Your instructions –
The required result is the number of lines below that hold the word "atom", stated without anything else.

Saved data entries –
-.-.-

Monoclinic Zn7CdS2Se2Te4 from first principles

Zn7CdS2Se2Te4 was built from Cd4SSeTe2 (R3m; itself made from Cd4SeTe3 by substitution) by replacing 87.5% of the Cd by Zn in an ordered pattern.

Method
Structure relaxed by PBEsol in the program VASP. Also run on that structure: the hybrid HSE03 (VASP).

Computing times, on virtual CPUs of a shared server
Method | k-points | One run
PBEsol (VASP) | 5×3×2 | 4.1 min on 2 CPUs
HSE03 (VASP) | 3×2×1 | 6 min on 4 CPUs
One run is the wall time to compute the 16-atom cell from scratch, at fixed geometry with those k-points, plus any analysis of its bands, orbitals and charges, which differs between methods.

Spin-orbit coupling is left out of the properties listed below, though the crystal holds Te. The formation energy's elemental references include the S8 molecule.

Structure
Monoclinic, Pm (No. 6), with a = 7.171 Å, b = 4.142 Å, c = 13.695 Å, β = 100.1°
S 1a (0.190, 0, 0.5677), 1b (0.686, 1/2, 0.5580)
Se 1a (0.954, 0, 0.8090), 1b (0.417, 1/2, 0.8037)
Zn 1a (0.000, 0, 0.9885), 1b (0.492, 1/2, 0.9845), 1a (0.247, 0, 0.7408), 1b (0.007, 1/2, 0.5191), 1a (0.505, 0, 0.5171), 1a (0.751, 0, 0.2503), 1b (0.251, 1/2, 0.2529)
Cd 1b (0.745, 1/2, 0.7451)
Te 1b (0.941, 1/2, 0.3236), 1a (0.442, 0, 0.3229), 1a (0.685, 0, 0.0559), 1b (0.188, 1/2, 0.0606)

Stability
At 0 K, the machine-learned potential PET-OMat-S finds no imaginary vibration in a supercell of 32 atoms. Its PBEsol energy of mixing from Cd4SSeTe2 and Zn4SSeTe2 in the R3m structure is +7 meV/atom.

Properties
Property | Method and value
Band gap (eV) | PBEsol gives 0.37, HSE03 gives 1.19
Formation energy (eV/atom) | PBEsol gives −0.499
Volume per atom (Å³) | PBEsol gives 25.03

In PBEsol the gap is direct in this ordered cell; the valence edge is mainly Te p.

-.-.-

Written solution –
4